Because their fertility is already low, immigrants have only a tiny effect on the national TFR despite constituting a record share of the U.S. population. In fact, doubling immigration would still raise the national TFR to only 1.87. To boost the TFR through immigration, we would need to recruit from the few places where fertility is still high: mainly sub-Saharan Africa and the Middle East. Needless to say, the difficulty of integrating such culturally different peoples likely outweighs the fertility benefit.

A second reason that immigration is not the solution to low fertility is that it can actually discourage some natives from having children. In a new report, I review the academic literature showing that the depressive effect of immigration on native fertility likely eliminates the small gain from the higher immigrant TFR.

There are multiple reasons why that is the case. The entry of immigrants into a labor market puts downward pressure on wages and employment opportunities, creating an uncertain economic environment that discourages natives in the affected industries from having children.
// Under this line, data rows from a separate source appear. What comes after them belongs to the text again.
Within SCAN+rVV10, TiFeSi in No. 194 (remark: doubtful: it includes the strain energy of another functional's geometry) is found to have a formation energy of -0.48 eV/atom.

Within r2SCAN, YCr2Ga2 in No. 139 (remark: doubtful: it includes the strain energy of another functional's geometry) is found to have a formation energy of -0.30 eV/atom.

CdSiAs2 in Ama2 was studied in MACE-MPA-0 (machine-learned potential) (remark: without LO-TO splitting), where its highest zone-center phonon frequency equals 395 cm-1.

Within GLLB-SC, Cd3Zn3S2Se4 in No. 6 is found to have a mean electron effective mass of 0.13 m_e.

Within rMGGAC, NbO in No. 221 (+1.5% [111] uniaxial strain, lateral dimensions fixed) is found to have a density of states within about 0.2 eV of the Fermi level of 0.346 states/eV per atom.

MgMn2O4 in No. 63 was studied in PBEsol+DMFT, where its largest lasting moment of a d shell in the paramagnet equals 3.892 μB and its largest instantaneous moment of a d shell equals 3.974 μB.

Zn5OTe4 in I-4 was studied in SevenNet-0 (machine-learned potential), where its lowest optical phonon at the zone centre (negative if imaginary) equals 47.44 cm⁻¹.

Within DD-r2SCANH, C4H21NO6 in No. 11 (P = 2 GPa) is found to have a calculated band gap of 8.82 eV.

Within GW (G0W0@r2SCAN), CuFeBr2I2 in P1 is found to have a calculated band gap of 1.94 eV.

Within r2SCAN, Co6Ag2FeNi in No. 38 is found to have a net magnetic moment of 1.48 μB/atom.

ordered Nb2MoSi1.5Ge0.5 in No. 38 was studied in r2SCAN, where its volume equals 15.5 Å³/atom.

BaAl2ZrO6 in No. 155 (P = 3 GPa) was studied in r2SCAN, where its mean electron effective mass equals 1.54 m_e.

WMo2TaO8 in No. 10 was studied in PET-MAD-S 1.6 (machine-learned potential), where its lowest optical phonon at the zone centre (negative if imaginary) equals 85.11 cm⁻¹.

SrGe2I6 in No. 12 ((001)-plane biaxial strain: -2%) was studied in r2SCAN+rVV10, where its volume equals 38.6 Å³/atom.

Within GW (G0W0@r2SCAN), Bi6S2Te7 in C2/m (-4.5% biaxial strain in the (100) plane) is found to have a calculated smallest direct gap of 1.002 eV.

Within HSE06, IrSbP in No. 14 is found to have a shortest distance from Ir to its first shell of neighbours of 2.346 Å and a longest distance from Ir to its first shell of neighbours of 2.823 Å.

Ti2Si2O7 in C2/m (+2.25% uniaxial strain along [010]) was studied in PBEsol, where its lattice constant a equals 6.309 Å, its lattice constant b equals 8.256 Å, its lattice constant c equals 4.749 Å, its density equals 3.623 g/cm³, its mean distance to the nearest neighbour equals 1.702 Å and its shortest distance from Ti to its first shell of neighbours equals 2.025 Å.

ordered Pb2SnSe2.5Te0.5 in No. 156 (strained +2.4% in shear between [1-100] and [11-20]) was studied in PET-OMAD-S (machine-learned potential), where its energy relative to the unstrained cell equals 1.317 meV/atom and its shear stress equals 0.618 GPa.

Within PET-MAD-S 1.6 (machine-learned potential), Sc7Ge2Te2 in No. 44 is found to have a shear modulus (Hill average) of 40.05 GPa, a Young's modulus (Hill average) of 101.4 GPa, a Poisson's ratio (Hill average) of 0.266, a longitudinal speed of sound in a polycrystal of 5.103 km/s, a transverse speed of sound in a polycrystal of 2.880 km/s and an elastic Debye temperature of 338.6 K.

Ga2SbAs in Pmn21 was studied in PBEsol, where its volume equals 25.5 Å³/atom.

TiPtRu2Si4 in No. 6 was studied in LDA, where its density of states within about 0.2 eV of the Fermi level equals 0.314 states/eV per atom.

Gd2Rh3Al in No. 166 (P = 2.5 GPa) was studied in PBEsol, where its density of states within about 0.2 eV of the Fermi level equals 0.454 states/eV per atom, its spin polarisation near the Fermi level equals -0.94 % and its largest spin moment on one atom equals 6.806 μB.

rock-salt TaC in No. 225 was studied in TPSS, where its volume equals 11.2 Å³/atom. As measured, TaC (Fm-3m) has a volume of 11.04 Å³/atom (diffraction).

Within HSE06, RbBrCl2 in No. 166 ((0001)-plane biaxial strain: +1%) is found to have a volume of 32.7 Å³/atom.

First-principles data

Na2MgSnSe4 (I-4, #82), at a pressure of 2 GPa by r2SCAN (remark: without LO-TO splitting) -> highest zone-center phonon 327 cm-1
InSbSSe2 (P3m1, #156) by rVV10 (remark: without LO-TO splitting) -> highest zone-center phonon 207 cm-1
wurtzite GaAs, biaxial ε∥ = -3%, (11-20) plane by PET-OMAD-S+D3(BJ) (machine-learned potential) (remark: without LO-TO splitting) -> highest zone-center phonon 282 cm-1 [expt.: GaAs (P63mc): highest zone-centre phonon 267 cm⁻¹ (nanostructure, Raman scattering at room temperature)]
MgYIr2Ga2 (P-3m1, #164), +2% equibiaxial strain in (0001), other strain components zero by r2SCAN (remark: without LO-TO splitting) -> highest zone-center phonon 280 cm-1
Fe7Mn (Im-3m, #229) by SevenNet-0 (machine-learned potential) (remark: without LO-TO splitting) -> highest zone-center phonon 208 cm-1
ordered Sr0.25Ca0.75O (Pm-3m, #221) by PBEsol (remark: without LO-TO splitting) -> highest zone-center phonon 399 cm-1
Au2CdGeS3Se (Cm, #8) by HSE06 (remark: without LO-TO splitting) -> highest zone-center phonon 392 cm-1
Sb2GeS (I-42d) by r2SCAN (remark: without LO-TO splitting) -> highest zone-center phonon 186 cm-1
MgO2 (Pa-3) by LDA (remark: without LO-TO splitting) -> highest zone-center phonon 931 cm-1
rock-salt PbSe (Fm-3m, #225), biaxial ε∥ = -1.2%, (110) plane by r2SCAN (remark: without LO-TO splitting) -> highest zone-center phonon 50 cm-1 [expt.: unstrained PbSe (NaCl type, Fm-3m): zone-centre TO phonon 44 cm⁻¹ (77 K)]
ordered Mg0.5Hg0.5S (P-4m2, #115), at a pressure of 2 GPa by PBEsol (remark: without LO-TO splitting) -> highest zone-center phonon 370 cm-1
antifluorite Li2Te, biaxial ε∥ = -1.5%, (001) plane by rev-vdW-DF2 (remark: without LO-TO splitting) -> highest zone-center phonon 327 cm-1
ordered BiSeBr0.75Cl0.25 (Cm, #8) by rVV10 (remark: without LO-TO splitting) -> highest zone-center phonon 186 cm-1
Cd2ZnSeTe2 (C222) by Stillinger-Weber (force field) (remark: doubtful: it relaxed to a cell whose proportions differ from the given one's by over 8%; without LO-TO splitting) -> highest zone-center phonon 239 cm-1
RbNbO3 (R3m, #160), in the KNbO3 lattice by SevenNet-l3i5 (machine-learned potential) (remark: without LO-TO splitting) -> highest zone-center phonon 574 cm-1
Al4CO4 (Cmc21, #36), biaxial ε∥ = -0.5%, (001) plane by r2SCAN (remark: without LO-TO splitting) -> highest zone-center phonon 926 cm-1
HgBe4S5 (I-4m2, #119) by PBEsol (remark: without LO-TO splitting) -> highest zone-center phonon 634 cm-1
VB2 (P63/mmc) by SevenNet-l3i5 (machine-learned potential) (remark: without LO-TO splitting) -> highest zone-center phonon 902 cm-1
CsRbTe2 (Pmc21), -1% biaxial strain in the (001) plane by r2SCAN (remark: without LO-TO splitting) -> highest zone-center phonon 170 cm-1
rutile SnO2 (P42/mnm, #136), +1.5% equibiaxial strain in (100), other strain components zero by HISS (remark: without LO-TO splitting) -> highest zone-center phonon 779 cm-1 [expt.: unstrained SnO2 (rutile, P42/mnm): highest zone-centre phonon 776 cm⁻¹ (single crystal, B2g, Raman)]
ramsdellite-type TiO2, biaxial ε∥ = +1.2%, (100) plane by PBEsol (remark: without LO-TO splitting) -> highest zone-center phonon 826 cm-1 [expt.: unstrained TiO2 (rutile, P42/mnm): highest zone-centre phonon 826 cm⁻¹ (Raman-active B2g mode)]
ordered GeS1.5Te0.5 (P3m1, #156) by rVV10 (remark: without LO-TO splitting) -> highest zone-center phonon 357 cm-1
ThOHCl (R-3m, #166) by r2SCAN+D4 (remark: without LO-TO splitting) -> highest zone-center phonon 1322 cm-1
ordered Hf1.5Zr0.5Sn (P-4m2, #115), biaxial ε∥ = -1%, (001) plane by PBEsol (remark: without LO-TO splitting) -> highest zone-center phonon 235 cm-1
TiNi (P4/nmm, #129) by PBEsol (remark: without LO-TO splitting) -> highest zone-center phonon 271 cm-1
Li2SrOsO6 (Fm-3m, #225) by MACE-MPA-0 (machine-learned potential) (remark: without LO-TO splitting) -> highest zone-center phonon 882 cm-1
NiPt5Cu4Ga2 (C2/m), at 4 GPa by MACE-MPA-0 (machine-learned potential) (remark: without LO-TO splitting) -> highest zone-center phonon 231 cm-1
CaMg2P2O8 (P-3, #147) by MACE-MPA-0 (machine-learned potential) (remark: without LO-TO splitting) -> highest zone-center phonon 1135 cm-1
Zr6PdIn (Pm-3) by HSE06 (remark: without LO-TO splitting) -> highest zone-center phonon 243 cm-1
Sc3Sb2Se (Immm), -2.4% uniaxial strain along [100] by HSE06 (remark: without LO-TO splitting) -> highest zone-center phonon 250 cm-1
LaFeCoP2 (I-4m2) by MACE-MPA-0 (machine-learned potential) (remark: without LO-TO splitting) -> highest zone-center phonon 368 cm-1
Au6MgAl (Fm-3m, #225) by PBEsol (remark: without LO-TO splitting) -> highest zone-center phonon 230 cm-1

S impurity occupying Si site 5 in the amorphous Ti₀.₅₀Si₀.₅₀ contact film on Si (sample 3, neighbouring atoms: 8 Ti and 1 Si) by HSE06 + SOC -> impurity segregation energy from the bulk -3.28 eV, ΔSBH for electrons 0.198 eV
As-on-Si defect in atomic layer 5 (site 1, next to 4 Si atoms) of the Si/amorphous Ti₀.₅₀Si₀.₅₀ junction, wide sample 1 by r2SCAN (VASP, unrelaxed) -> impurity segregation energy from the bulk -0.27 eV, ΔSBH for electrons -0.389 eV
As for Si in plane 1 (site 1, with 1 Ge and 3 Si as neighbours) at a contact of amorphous Ti0.33(Si,Ge)0.67 on Si0.5Ge0.5, sample 3 by r2SCAN (VASP, relaxed) -> impurity segregation energy from the bulk -0.786 eV, ΔSBH for electrons -0.363 eV, added volume ΔV from the dopant 1.32 Å3
Se impurity occupying Si site 13 in the amorphous Ti₀.₅₀Si₀.₅₀ contact film on Si (sample 8, neighbouring atoms: 6 Ti and 1 Si) by PET-MAD (a learned potential, unrelaxed) -> impurity segregation energy from the bulk -1.89 eV
Sn impurity occupying Si site 4 in the amorphous Ti₀.₅₀Si₀.₅₀ contact film on Si (sample 19, neighbouring atoms: 4 Ti and 2 Si) by r2SCAN (VASP, relaxed, spin orbit: False) -> impurity segregation energy from the bulk 0.319 eV, ΔSBH for electrons 0.116 eV, added volume ΔV from the dopant 13.0 Å3
sulfur dopant occupying silicon site 4 (surrounded by 4 Si) in atomic plane 5 of wide sample 5 of an amorphous Ti₀.₅₀(Si,Ge)0.50 contact to Si₀.₅Ge₀.₅ by HSE06 + SOC -> impurity segregation energy from the bulk -0.713 eV, ΔSBH for electrons -0.593 eV
In in a void of the film (site 1, with 1 Ti and 8 Si as neighbours) at a contact of amorphous Ti0.50Si0.50 on Si, sample 25 by r2SCAN (VASP, relaxed, spin orbit: False) -> impurity segregation energy from the bulk -1.15 eV, ΔSBH for electrons 0.153 eV, added volume ΔV from the dopant 8.88 Å3
phosphorus incorporated interstitially in an amorphous Ti₀.₅₀(Si,Ge)0.50 film contacting Si₀.₅Ge₀.₅ (site 1 of sample 14, with 1 titanium, 2 germanium and 4 silicon neighbors) by r2SCAN (our DFT code, on VASP's structure) -> impurity segregation energy from the bulk 1.01 eV, ΔSBH for electrons 0.0202 eV
S for Si in plane 4 (site 1, with 4 Si as neighbours) at a contact of amorphous Hf0.50Si0.50 on Si, sample 4 by PET-MAD (a learned potential, unrelaxed) -> impurity segregation energy from the bulk -0.11 eV
substitutional Sb on Si site 5 (1 Ti and 4 Si neighbours) in plane 1 of the a-Ti₀.₅₀Si₀.₅₀/Si contact (wide sample 6) by r2SCAN (VASP, relaxed) -> impurity segregation energy from the bulk -0.535 eV, ΔSBH for electrons -0.0819 eV, added volume ΔV from the dopant 7.89 Å3
substitutional As on Si site 1 of plane 1, with 4 Si nearest neighbors, in sample 4 of an amorphous Y₀.₃₃Si₀.₆₇ contact to Si by r2SCAN (VASP, relaxed) -> impurity segregation energy from the bulk -0.57 eV, ΔSBH for electrons -0.273 eV, added volume ΔV from the dopant 5.24 Å3
Sb for Si in plane 4 (site 1, with 4 Si as neighbours) at a contact of amorphous Zr0.50Si0.50 on Si, sample 2 by r2SCAN (VASP, relaxed) -> impurity segregation energy from the bulk -0.539 eV, ΔSBH for electrons -0.282 eV, added volume ΔV from the dopant 1.19 Å3
amorphous Ti₀.₃₃(Si,Ge)0.67 contact to Si₀.₅Ge₀.₅ with Si replaced by Ga at film site 7 (sample 4, neighbouring atoms 4 Ti, 2 Ge and 2 Si) by r2SCAN (VASP, relaxed) -> impurity segregation energy from the bulk -0.429 eV, ΔSBH for electrons 0.00746 eV, added volume ΔV from the dopant 2.05 Å3
P for Ge in plane 2 (site 1, with 4 Ge as neighbours) at a contact of amorphous Ti0.50Ge0.50 on Ge, sample 2 by r2SCAN (VASP, relaxed) -> impurity segregation energy from the bulk -0.665 eV, ΔSBH for electrons -0.233 eV, added volume ΔV from the dopant -1.98 Å3
Ga impurity occupying Si site 8 in the amorphous Ti₀.₅₀Si₀.₅₀ contact film on Si (sample 15, neighbouring atoms: 7 Ti and 2 Si) by HSE06 + SOC -> impurity segregation energy from the bulk -0.761 eV, ΔSBH for electrons -0.0804 eV
P for Si in plane 4 (site 7, with 4 Si as neighbours) at a contact of amorphous Ti0.50Si0.50 on Si, wide sample 5 by r2SCAN (VASP, relaxed) -> impurity segregation energy from the bulk -0.389 eV, ΔSBH for electrons -0.471 eV, added volume ΔV from the dopant -2.07 Å3
substitutional Se on Si site 1 of plane 1, with 4 Si nearest neighbors, in sample 1 of an amorphous Pt₀.₅₀Si₀.₅₀ contact to Si by HSE06 + SOC -> impurity segregation energy from the bulk -1.68 eV, ΔSBH for electrons -0.558 eV
Si₀.₅Ge₀.₅/amorphous Ti₀.₅₀(Si,Ge)0.50 interface (sample 2) with Se in place of Si at site 1 of layer 5 (neighboring atoms: 2 Ge and 2 Si) by HSE06 + SOC -> impurity segregation energy from the bulk -0.462 eV, ΔSBH for electrons -0.617 eV
amorphous Ti₀.₅₀(Si,Ge)0.50 contact to Si₀.₅Ge₀.₅ with Si replaced by C at film site 6 (sample 12, neighbouring atoms 4 Ti, 1 Ge and 1 Si) by r2SCAN (VASP, relaxed, cutoff ev: 400) -> impurity segregation energy from the bulk -0.752 eV, ΔSBH for electrons -0.0468 eV, added volume ΔV from the dopant -11.2 Å3
substitutional B on Si site 1 of plane 2, with 4 Si nearest neighbors, in sample 12 of an amorphous Ti₀.₅₀Si₀.₅₀ contact to Si by PET-MAD (a learned potential, unrelaxed) -> impurity segregation energy from the bulk -0.0491 eV
antimony substituted for silicon at site 1 (next to 1 Ge and 3 Si) in atomic plane 4 of wide sample 6 of an amorphous Ti₀.₅₀(Si,Ge)0.50 contact on Si₀.₅Ge₀.₅ by PET-MAD (a learned potential, unrelaxed) -> impurity segregation energy from the bulk -0.0215 eV
In dopant occupying Si site 4 in plane 2 of an amorphous Zr₀.₅₀Si₀.₅₀ contact to Si (1 Zr and 4 Si nearest neighbors, sample 3) by r2SCAN (VASP, relaxed, spin orbit: False) -> impurity segregation energy from the bulk -1.44 eV, ΔSBH for electrons 0.236 eV, added volume ΔV from the dopant 6.49 Å3
substitutional Sb on Si site 1 of plane 4, with 4 Si nearest neighbors, in sample 1 of an amorphous Pt₀.₅₀Si₀.₅₀ contact to Si by HSE06 + SOC (our DFT code) -> impurity segregation energy from the bulk -0.782 eV, ΔSBH for electrons -1.21 eV
Si₀.₅Ge₀.₅/amorphous Ni₀.₅₀(Si,Ge)0.50 interface (sample 1) with Ga in place of Si at site 2 of layer 4 (neighboring atoms: 2 Ge and 2 Si) by r2SCAN (VASP, relaxed) -> impurity segregation energy from the bulk -0.243 eV, ΔSBH for electrons 0.623 eV, added volume ΔV from the dopant 0.609 Å3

Immigration also increases demand for housing, driving up the price for first-time homebuyers who desire more living space before they start a family. On a cultural level, immigration adds to the ethnic diversity of a community, which scholars such as Robert Putnam have found decreases social trust. With less community engagement comes fewer opportunities for marriage and childbearing.

Immigration can encourage fertility in some ways, such as lowering child care costs—but the net effect appears to be negative. Furthermore, working-class Americans are hardest hit. They face greater competition from immigrant labor; they are more likely to be renters or first-time homebuyers; and they rely more on traditional social networks characteristic of close-knit communities. My colleague Mark Krikorian likes to say that immigration is not so much a “left-right” issue as it is “up-down,” meaning its negative consequences tend to affect Americans who are already struggling.

Raising the national TFR enough for Americans to replace themselves requires a multi-pronged strategy. Experts have suggested building more low-density housing, offering subsidies to married couples to have additional children, rolling back educational “degree inflation” that requires young people to delay career and family formation, and fostering a culture that values children as a crucial part of a community. In adopting these strategies to increase native fertility, policymakers should not ignore the important role that immigration restriction can also play.